Lucy Clark is the founder and manager of TRUK (Pic: Lucy Copsey)
Clark is also a referee and is the first openly transgender match official in the world (Pic: Glyn Roberts)

"We had three guys come down from Glasgow on a plane. People will travel the length and breadth of the country to play for TRUK and it's just mad. We've sold our kits worldwide. I could list 30 countries where we've sold our kits.

"Pretty much every state in America. All over Europe. It's just great that the whole world has bought into TRUK and it amazes me. It's just crazy that all these people around the world have heard of us and support us."

TRUK's work has been widely recognised, being crowned Grassroots Team of the Year at the FootballvHomophobia Awards. While Clark has welcomed those awards, she has insisted that TRUK's mission is purely focused on providing a safe space for the LGBT+ community.

"It was always about doing the best for TRUK and the best for our community, it was never about people round the world knowing us," she added.

"It was about doing things for our community and giving people a space to play football. That was what it was all about. You just think it's little old TRUK, just a little football team, it's humbling to win these awards and to see the work that we're doing is being recognised.

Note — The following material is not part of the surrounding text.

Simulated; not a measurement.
{"formula": "C7H6AgNO2", "space_group": "Pna2_1", "property": "refractive index and optical absorption", "method": {"name": "r²SCAN+rVV10 by independent particles, moved to HSE06's gap, without excitons, local fields, phonons or spin–orbit coupling", "program": "dft", "known_error": "In our tests on 54 crystals with direct gaps over 1.2 eV, it missed the refractive index measured below the gap by 3% on average, while Abbe numbers were about a quarter too high, and absorption near the edge was often only half the measured."}, "notes": ["Local fields would lower the index and the absorption most for light polarised perpendicular to its layers. In our tests on four layered semiconductors, that index less the one within the layers was 0.2 to 0.6 too high, so a large birefringence may be half the real one, and a small one many times too small or of the wrong sign.", "The onsets share the error of HSE06's gap. In our tests on 80 compounds of Cu or Ag, HSE06 missed the measured gap by 0.35 eV on average, and was usually too narrow.", "The remaining notes are on the crystal's structure and ground state.", "r²SCAN+rVV10 puts Cu's and Ag's filled d levels too high, so such a compound's gap is typically 0.6 to 1.1 eV too narrow, and can close."], "structure": {"cell": {"a": 5.838, "b": 23.654, "c": 4.854}, "sites": [["Ag", "4a", 0.2099, 0.2329, 0.025], ["C", "4a", 0.015, 0.0958, 0.0796], ["C", "4a", 0.0478, 0.8656, 0.7838], ["C", "4a", 0.0928, 0.4144, 0.3336], ["C", "4a", 0.1327, 0.9474, 0.5035], ["C", "4a", 0.1541, 0.3309, 0.6346], ["C", "4a", 0.1547, 0.4527, 0.1314], ["C", "4a", 0.237, 0.3702, 0.413], ["O", "4a", 0.036, 0.6603, 0.2424], ["O", "4a", 0.2145, 0.7893, 0.1972], ["N", "4a", 0.109, 0.1782, 0.3551], ["H", "4a", 0.0338, 0.2023, 0.5058], ["H", "4a", 0.0704, 0.5815, 0.9383], ["H", "4a", 0.0374, 0.486, 0.0723], ["H", "4a", 0.0821, 0.9767, 0.3428], ["H", "4a", 0.1795, 0.1011, 0.9782], ["H", "4a", 0.2567, 0.1622, 0.4386]], "relaxed_in": "r²SCAN+rVV10", "starting_structure": "a measured one from the Crystallography Open Database"}, "values": {"refractive_index_at_long_wavelengths": 1.85, "electronic_permittivity": 3.43, "refractive_index_at_589_nm": 1.91, "refractive_index_at_589_nm_by_polarisation": {"along a": 1.99, "along b": 1.91, "along c": 1.82}, "birefringence_at_long_wavelengths": 0.148, "birefringence_at_589_nm": 0.169, "abbe_number": 21, "onset_of_direct_absorption_at_1_per_μm_eV": 3.86, "onset_above_band_gap_eV": 0.18, "onset_of_direct_absorption_at_10_per_μm_eV": 4.01, "direct_absorption_at_589_nm_per_μm": 0, "efficiency_of_an_ideal_solar_cell_0.5_μm_thick_by_direct_absorption_percent": 0.3}, "ground_state": {"method": "r²SCAN+rVV10", "program": "dft", "energy_above_hull_meV_per_atom": 203, "magnetic_order": "none"}, "notes_on_the_results": {"notes": ["Every transition is moved up by 1.03 eV, which makes the least direct gap 3.70 eV, as in HSE06. That is also its band gap, to within 0.02 eV.", "The transition across r²SCAN+rVV10's least direct gap, at Γ, is weak: its Kane energy 2|p|²/m is 0.07 eV, as a mean over polarisations (0.00 along a, 0.21 along b and 0.00 along c). The first transition at that point whose mean Kane energy is 1 eV or more lies 1.48 eV higher.", "Some polarisation reaches 1 per μm at 3.74 eV, and at 3.96 eV all of them do, a spread of 0.22 eV. By axis, it is first reached at 3.91 eV along a, 3.74 eV along b and 3.96 eV along c.", "Up to 11 eV, the mean ε₂, smoothed by 0.1 eV, has 5 peaks, of which the lowest in energy and the most prominent are 1.4 at 4.6 eV, 4.4 at 5.3 eV, 4.5 at 5.9 eV and 2.0 at 8.4 eV.", "The remaining notes are on the crystal's structure and ground state.", "Its volume ends 5% smaller than in the measured structure from which it began. The calculation leaves out thermal and zero-point expansion."]}, "run_times": {"this_property": ["HSE06 single point with band energies (68 atoms, 18 k-points, bands at 6 k-points): 53 s on 32 vCPUs (AMD EPYC).", "r²SCAN+rVV10 single point with independent-particle optics (68 atoms, 24 k-points, 12-point k-mesh for the optics, 303 bands, k·p interpolation between the k-points): 66 s on 16 vCPUs (AMD EPYC).", "r²SCAN+rVV10 single point with independent-particle optics (68 atoms, 24 k-points, 1 k-point for the optics, 95 empty bands): 46 s on 16 vCPUs (AMD EPYC).", "Together these used 58 vCPU-minutes."]}}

"But that is never what it was all about. Trans people are getting a rough time and there's noisy people that hide behind fake accounts. We get a battering.

TRUK's five-a-side team recently won their league (Simon R Photography)

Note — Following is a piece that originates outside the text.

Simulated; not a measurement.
{"formula": "Cu5Mn2O2(PO4)4", "space_group": "C2", "property": "effective masses", "method": {"name": "r²SCAN+U without spin–orbit coupling or phonons, as the bare bands' conductivity masses, averaged over each edge's carriers at 300 K", "program": "The DFT code and BoltzTraP2 26.3.1"}, "notes": ["A carrier's mass is the harmonic mean over directions.", "The distance to the next band is the least at one k-point, among the states within 0.1 eV of the edge.", "The moments are held in their order, which a real crystal may have lost at 300 K. Another order, even of nearly the same energy, can halve or double a heavy mass.", "Values are capped at 50 mₑ. A heavier mass is only rough, and the interpolation's noise can make it far too light.", "These masses can depend strongly on the U, and with the same U two codes differed by a quarter in one of our tests. Real carriers in such a crystal may hop as small polarons, which are left out.", "The remaining notes are on the crystal's structure and ground state.", "r²SCAN+U can choose the wrong magnetic order, or give one to a crystal that really has none."], "caution": "Some of these results are doubtful; see the notes after them.", "structure": {"cell": {"a": 12.848, "b": 6.713, "c": 8.169, "beta": 111.95}, "sites": [["Cu", "2a", 0, 0, 0], ["Cu", "4c", 0.1232, 0.3192, 0.7588], ["Cu", "4c", 0.1259, 0.8355, 0.7607], ["Mn", "4c", 0.1039, 0.5756, 0.4585], ["P", "4c", 0.1282, 0.0705, 0.4161], ["P", "4c", 0.16, 0.5788, 0.0874], ["O", "4c", 0.0276, 0.0619, 0.2367], ["O", "4c", 0.0613, 0.5766, 0.661], ["O", "4c", 0.1138, 0.2575, 0.5152], ["O", "4c", 0.1169, 0.7767, 0.986], ["O", "4c", 0.1176, 0.3897, 0.981], ["O", "4c", 0.1195, 0.8873, 0.5241], ["O", "4c", 0.1278, 0.5804, 0.2475], ["O", "4c", 0.209, 0.081, 0.8545], ["O", "4c", 0.2371, 0.0709, 0.3822]], "relaxed_in": "r²SCAN+U (U = 1.7 eV on Mn)", "starting_structure": "a guess, made by putting other elements into another crystal's structure, and relaxing or resizing it with learned potentials"}, "values": {"electron_mass_mₑ": 12, "electron_masses_by_direction_mₑ": {"along b": 4.2, "at 2° from a": "over 50", "at 2° from the normal to the ab plane": "over 50"}, "electron_density_of_states_mass_mₑ": 8.2, "effective_density_of_conduction_states_at_300_K_per_cm3": 5.8e+20, "distance_to_the_next_conduction_band_of_its_spin_eV": 0.72, "hole_mass_mₑ": 2.0, "hole_masses_by_direction_mₑ": {"along b": 0.68, "at 22° from the normal to the ab plane": 32, "at 3° from [10−1]": "over 50"}, "hole_density_of_states_mass_mₑ": 6.8, "effective_density_of_valence_states_at_300_K_per_cm3": 4.5e+20, "distance_to_the_next_valence_band_of_its_spin_eV": 0.0}, "ground_state": {"method": "r²SCAN+U", "program": "dft", "energy_above_hull_meV_per_atom": 0, "magnetic_order": "antiferromagnetic"}, "notes_on_the_results": {"notes": ["Electrons: 4.16 mₑ along b, 71 at 2° from a and 610 at 2° from the normal to the ab plane, with a harmonic mean of 11.7. Their density-of-states mass, with all bands and valleys, is 8.16 mₑ. At the edge's own wavevector, the next band of its spin lies 0.88 eV higher. Among the states within 0.1 eV of the edge, that vertical distance falls to about 0.72 eV.", "Holes: 0.68 mₑ along b, 31.6 at 22° from the normal to the ab plane and 290 at 3° from [10−1], with a harmonic mean of 2.00. Their density-of-states mass, with all bands and valleys, is 6.80 mₑ. At the edge's own wavevector, the next band of its spin lies 0.03 eV lower. Among the states within 0.1 eV of the edge, that vertical distance falls to zero.", "The gap of these bands, 0.43 eV, is well under HSE06's, 2.35, but HSE06 can overstate the gaps of such compounds, so either may be the nearer.", "The real crystal may be a metal, without these band edges.", "The magnetic cell is twice as large as the crystal's primitive cell. That folds the bands, so the next band can be the same one, brought from another wavevector.", "The remaining notes are on the crystal's structure and ground state.", "The crystal's relaxation began in space group C2/m with 29 atoms in the primitive cell, and didn't keep that symmetry.", "The crystal has moments on Cu, which has no U, and in our tests on such compounds the gap in r²SCAN+U was typically a third of HSE06's."], "on_the_method": {"known_error": "We have no test on magnets or on bands as narrow as its electrons', whose masses depend strongly on the functional and the U, and whose real carriers often hop as small polarons."}}, "run_times": {"this_property": ["r²SCAN+U single point with band energies, 10 runs (58 atoms, 72 k-points, spin-polarised): from 2.0 min (bands at 1 k-point) to 8.3 min (bands at 160 k-points) on 16 vCPUs (AMD EPYC), summing to 56 min.", "BoltzTraP2, band interpolation and Boltzmann transport (58 atoms, 10 bands, 456 irreducible k-points): 4 s on 4 vCPUs (Intel Xeon).", "Together these used 15 vCPU-hours."]}}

"For us to get that bit of positivity out there. It's just about doing things for our community and showing we should be here, we should be able to play sports and look at us because we're loving it.

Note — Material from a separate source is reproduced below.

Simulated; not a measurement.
{"formula": "La2AgGaS5", "space_group": "Cmc2_1", "property": "dielectric response", "method": {"name": "r²SCAN perturbation theory, at 0 K", "program": "dft", "known_error": "In our tests against measurements, in r²SCAN, electronic permittivities over 5, in transition metals' compounds, were typically 16% too high (12 crystals), and static ones under 20 in those compounds were 13% off (10, mostly measured at room temperature)."}, "notes": ["The indices and the reflectance, at normal incidence, hold well below the gap and above the vibrations, and the polarisability is by Clausius and Mossotti's relation. A single permittivity is a mean over directions, and the single index and the reflectance follow from the mean electronic permittivity. The principal indices are listed lowest first, and the birefringence is their spread.", "Tensors have x along a and y in the plane of a and b, and a Born tensor is that of the atom at its site's listed position, with a row for each direction of the field. An element's sites are numbered in the structure's order.", "The listed frequencies are harmonic, at Γ and transverse, with each degenerate set given once. Stability away from Γ wasn't calculated.", "The static permittivity is for a cell that keeps its shape, so it leaves out any part from a piezoelectric strain.", "The remaining notes are on the crystal's structure and ground state.", "r²SCAN puts Cu's and Ag's filled d levels too high, so such a compound's gap is typically 0.6 to 1.1 eV too narrow, and can close."], "caution": "Some of these results are doubtful; see the notes after them.", "values": {"static_permittivity": 18.9, "electronic_permittivity": 7.34, "ionic_permittivity": 11.5, "refractive_index": 2.71, "principal_refractive_indices": [2.671, 2.714, 2.742], "birefringence": 0.07, "reflectance_below_the_gap": 0.212, "electronic_polarisability_Å3_per_formula_unit": 32.4, "static_permittivity_tensor": [[18.9, 0, 0], [0, 18.9, 0], [0, 0, 18.8]], "electronic_permittivity_tensor": [[7.52, 0, 0], [0, 7.14, 0], [0, 0, 7.37]], "born_charges_e": [{"site": "Ag", "mean": 1.12, "tensor": [[1.35, 0, 0], [0, 0.88, -0.2], [0, -0.06, 1.14]]}, {"site": "La1", "mean": 4.25, "tensor": [[4.34, 0, 0], [0, 4.12, 0.4], [0, -0.25, 4.29]]}, {"site": "La2", "mean": 4.44, "tensor": [[4.79, 0, 0], [0, 4.26, 0.22], [0, 0.26, 4.26]]}, {"site": "Ga", "mean": 2.81, "tensor": [[2.95, 0, 0], [0, 2.64, -0.01], [0, -0.04, 2.86]]}, {"site": "S1", "mean": -2.24, "tensor": [[-2.75, 0, 0], [0, -1.87, -0.11], [0, -0.11, -2.11]]}, {"site": "S2", "mean": -2.73, "tensor": [[-3.07, 0, 0], [0, -2.95, 0.33], [0, 0.68, -2.15]]}, {"site": "S3", "mean": -2.37, "tensor": [[-2.14, 0, 0], [0, -2.46, 0.17], [0, -0.18, -2.52]]}, {"site": "S4", "mean": -2.75, "tensor": [[-3.06, 0, 0], [0, -1.62, 0.14], [0, 0.04, -3.59]]}, {"site": "S5", "mean": -2.53, "tensor": [[-2.41, 0, 0], [0, -3.01, 0.02], [0, -0.09, -2.17]]}], "infrared_active_frequencies_cm-1": [40, 43, 55, 56, 61, 72, 76, 83, 86, 87, 91, 102, 108, 111, 116, 133, 133, 133, 154, 160, 173, 176, 181, 188, 201, 207, 211, 218, 223, 234, 250, 265, 271, 291, 292, 296, 298, 305, 326, 329, 360, 375], "permittivity_that_each_adds": [0.07, 0.23, 0.03, 0.12, 0.35, 0.32, 0.04, 0.04, 0.02, 0.92, 0.12, 0.58, 0.29, 0.1, 0.08, 0.02, 0.01, 0.61, 0.32, 0.58, 0.05, 0.71, 0.61, 1.51, 1.7, 0.67, 0.14, 0.45, 0.05, 0.01, 0.02, 0.0, 0.03, 0.04, 0.16, 0.02, 0.23, 0.04, 0.14, 0.01, 0.06, 0.0], "other_optical_frequencies_cm-1": [45, 65, 78, 93, 132, 177, 188, 219, 299], "highest_polar_longitudinal_frequency_cm-1": 375}, "structure": {"cell": {"a": 3.954, "b": 17.635, "c": 11.471}, "sites": [["Ag", "4a", 0, 0.2261, 0], ["La", "4a", 0, 0.1215, 0.34], ["La", "4a", 0, 0.128, 0.7231], ["Ga", "4a", 0, 0.4341, 0.5735], ["S", "4a", 0, 0.0409, 0.9701], ["S", "4a", 0, 0.2916, 0.3473], ["S", "4a", 0, 0.3194, 0.6642], ["S", "4a", 0, 0.3674, 0.0266], ["S", "4a", 0, 0.4982, 0.7475]], "relaxed_in": "r²SCAN", "starting_structure": "a calculated one from the Alexandria database"}, "ground_state": {"method": "r²SCAN", "program": "dft", "energy_above_hull_meV_per_atom": 42, "magnetic_order": "none"}, "notes_on_the_results": {"notes": ["The k-mesh may be coarse for the vibrations. It wasn't refined further, since a small error in their forces would change the static permittivity by under 4%.", "Of the 11.5 that the ions add to the mean permittivity, 1.70 comes from the vibration at 201 cm⁻¹ (kinetic energy 85% S and 13% La), 1.51 from that at 188 cm⁻¹ (88% S and 12% La) and 0.92 from that at 87 cm⁻¹ (43% Ga, 28% S and 21% La). The lowest vibration that adds 0.1 or more is at 43 cm⁻¹ (62% La, 19% Ag and 13% S), and adds 0.23. The polar vibrations' mean frequency, weighted by what each adds and taken over inverse squares, is 118 cm⁻¹. That leaves out those under 43 cm⁻¹, which together add only 0.07.", "The lowest optical vibration's kinetic energy is 74% Ag and 20% La, and the highest one's 74% S and 26% Ga."]}, "run_times": {"this_property": ["r²SCAN DFPT Γ-point phonons, permittivity and Born charges with their ground state (18 atoms, 40 k-points, further k-points of its own for the field's response): 89 s on 16 vCPUs (AMD EPYC)."]}}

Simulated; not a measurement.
{"formula": "La10RuAl3", "space_group": "P6_3/mmc", "property": "relaxed structure and formation energy", "method": {"name": "r²SCAN", "program": "dft", "known_error": "On alloys and other crystals with few anions or none in our tests, it missed measured formation enthalpies by 0.05 eV per atom and volumes by 1.5% on average. Its competing phases and elements may have used any of our builds. Put on one zero, their energies agreed within 0.13 meV per atom in nine of ten, but about one magnetic run in fifty ended in another state."}, "notes": ["A learned potential took the relaxation's first steps, and DFT finished it. No distortion of lower symmetry was looked for, except any that an order of spins or orbitals brings, so the crystal may be unstable against one.", "The hull is built from a list of measured and predicted phases of these elements, in the same method. Most of those were relaxed by a learned potential and then loosely by DFT, which in a few left the potential's cell as it was.", "In our tests the cohesive energies of 22 transition metals missed by 0.4 eV per atom on average, and a compound carries its elements' errors in proportion.", "The states at the Fermi level are averaged over about 0.1 eV.", "A label such as La1 counts that element's sites, in the structure's order.", "The formation energy is relative to double hcp La, hcp Ru and fcc Al.", "Our list of phases has no other structure of this formula, so none was compared.", "r²SCAN can give a metal moments that are too large, or that the real one lacks, and can choose the wrong order."], "structure": {"cell": {"a": 10.088, "c": 10.058}, "sites": [["La", "2a", 0, 0, 0], ["La", "6h", 0.5414, 0.0828, 0.25], ["La", "12k", 0.2056, 0.4112, 0.067], ["Ru", "2c", "1/3", "2/3", 0.25], ["Al", "6h", 0.884, 0.768, 0.25]], "relaxed_in": "r²SCAN", "before_relaxation": {"source": "a guess, made by putting other elements into another crystal's structure, and relaxing or resizing it with learned potentials", "space_group": "P6_3/mmc", "cell": {"a": 9.995, "c": 10.124}, "sites": [["La", "2a", 0, 0, 0], ["La", "6h", 0.5412, 0.0824, 0.25], ["La", "12k", 0.2051, 0.4102, 0.0674], ["Ru", "2c", "1/3", "2/3", 0.25], ["Al", "6h", 0.8882, 0.7764, 0.25]]}}, "values": {"formation_energy_eV_per_atom": -0.236, "energy_above_hull_meV_per_atom": 62, "cohesive_energy_eV_per_atom": 4.26, "band_gap_eV": 0.0, "states_at_fermi_level_per_eV_per_atom": 0.94, "unenhanced_sommerfeld_coefficient_mJ_per_K2_per_mol_of_atoms": 2.23, "density_g_per_cm3": 5.89, "volume_Å3_per_atom": 31.66, "magnetic_order": "ferromagnetic", "kind_of_order_is_decided_in_this_method": true, "net_moment_μB_per_formula_unit": 1.73, "dimensions_of_bonding": 3, "is_polar": false, "nearest_neighbours_Å": {"La–Ru": 2.89, "La–Al": 3.23}, "neighbours": {"La1": "6 Al at 3.23 Å and 6 La at 3.66 Å [icosahedron]", "La2": "2 Al at 3.30 Å (170° apart), 1 Ru at 3.64 Å and 10 La (4 at 3.67, 2 at 3.79 and 4 at 3.88 Å)", "La3": "1 Ru at 2.89 Å, 3 Al (1 at 3.55 and 2 at 3.62 Å) and 10 La at 3.66 to 3.88 Å", "Ru": "9 La (6 at 2.89 and 3 at 3.64 Å)", "Al": "10 La at 3.23 to 3.62 Å and 2 Al at 3.51 Å [icosahedron]"}, "lowest_mixture_of_other_formulas": [{"formula": "La3Al", "space_group": "P6_3/mmc", "share_of_atoms": 0.429, "formation_energy_eV_per_atom": -0.259, "structure_is_from": "the Materials Project"}, {"formula": "La4Ru", "space_group": "I4_1/amd", "share_of_atoms": 0.357, "formation_energy_eV_per_atom": -0.244, "structure_is_from": "Alexandria"}, {"formula": "LaAl", "space_group": "Cmcm", "share_of_atoms": 0.214, "formation_energy_eV_per_atom": -0.466, "structure_is_from": "the Materials Project"}], "energy_above_that_mixture_meV_per_atom": 62}, "notes_on_the_results": {"notes": ["The relaxed crystal is itself among the listed phases, one built by analogy with a form of Y₁₀RuAl₃."]}, "run_times": {"relaxation_and_ground_state": ["The learned potential PET-MAD, first guess at the structure, which DFT may not use (28 atoms): 17 s on 4 vCPUs (AMD EPYC).", "r²SCAN single point, 11 runs: from 12 s (28 atoms, 5×5×5 k-mesh) to 12 min (56 atoms, 32 k-points, spin-polarised, light settings) on 16 vCPUs, summing to 34 min.", "r²SCAN relaxation (28 atoms, 4×4×4 k-mesh, spin-polarised, 6 steps): 2.8 min on 16 vCPUs (Intel Xeon).", "r²SCAN single point with band energies (28 atoms, 5×5×5 k-mesh, bands at 56 k-points, spin-polarised): 2.5 min on 16 vCPUs (Intel Xeon).", "Together these used 10 vCPU-hours."]}}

"Sport should be for everyone. It's great for your physical health and your mental health. That's why it's important for TRUK to be there so people can play this sport and enjoy it."

TRUK's five-a-side team recently won their league, one which is totally inclusive and has trans players in other teams, and will next season enter the GFSN, the UK's national LGBT+ inclusive football league, for the first time.

And Clark believes that the only way is up for TRUK United, with their games now streamed live around the world as they continue to combat the hysteria around trans rights.

"People will see the joy that we're having. For the transmasculine team, for them guys, it was never about the result. People come from all over the UK, they met in the changing rooms," Clark said.

"It was for them to go out and actually play against a team that they're meant to play. They're guys and they should be playing against men. A lot of [transmen] come to us and say 'I shouldn't be playing against women, I need to play against men'.

"So for them to actually go out and do that was just the most euphoric moment for them. For many of them, it was their first chance to show that that's where they belong. They scored the most amazing goal and had the most amazing celebration.

"And the whole night was just full of trans joy, which was totally and utterly amazing. And the transwomen team, we're playing against people we should be playing against. The joy for everyone, these nights and these occasions are just spectacular because it's never about the result. It's just everyone getting together."

The whole reason why LGBT+ inclusive teams such as TRUK United remain so important can be demonstrated by one father's recent message to TRUK.

Clark picks up the story, saying: "There's a tweet we put out the other day that I shared to our players. A guy in Canada had bought a shirt with name and number and then he put a tweet out saying it was for his trans son who is nine-years-old.

"His trans son who is captain of his football team and is smiling from ear to ear. He lives in Canada and might not be old enough to play with us yet but he kicked off the season with a winning goal and there he was in his full TRUK kit.

"And you just think we've shown to this young lad on the other side of the world that he can be himself and it's ok and he can play the sport that he loves."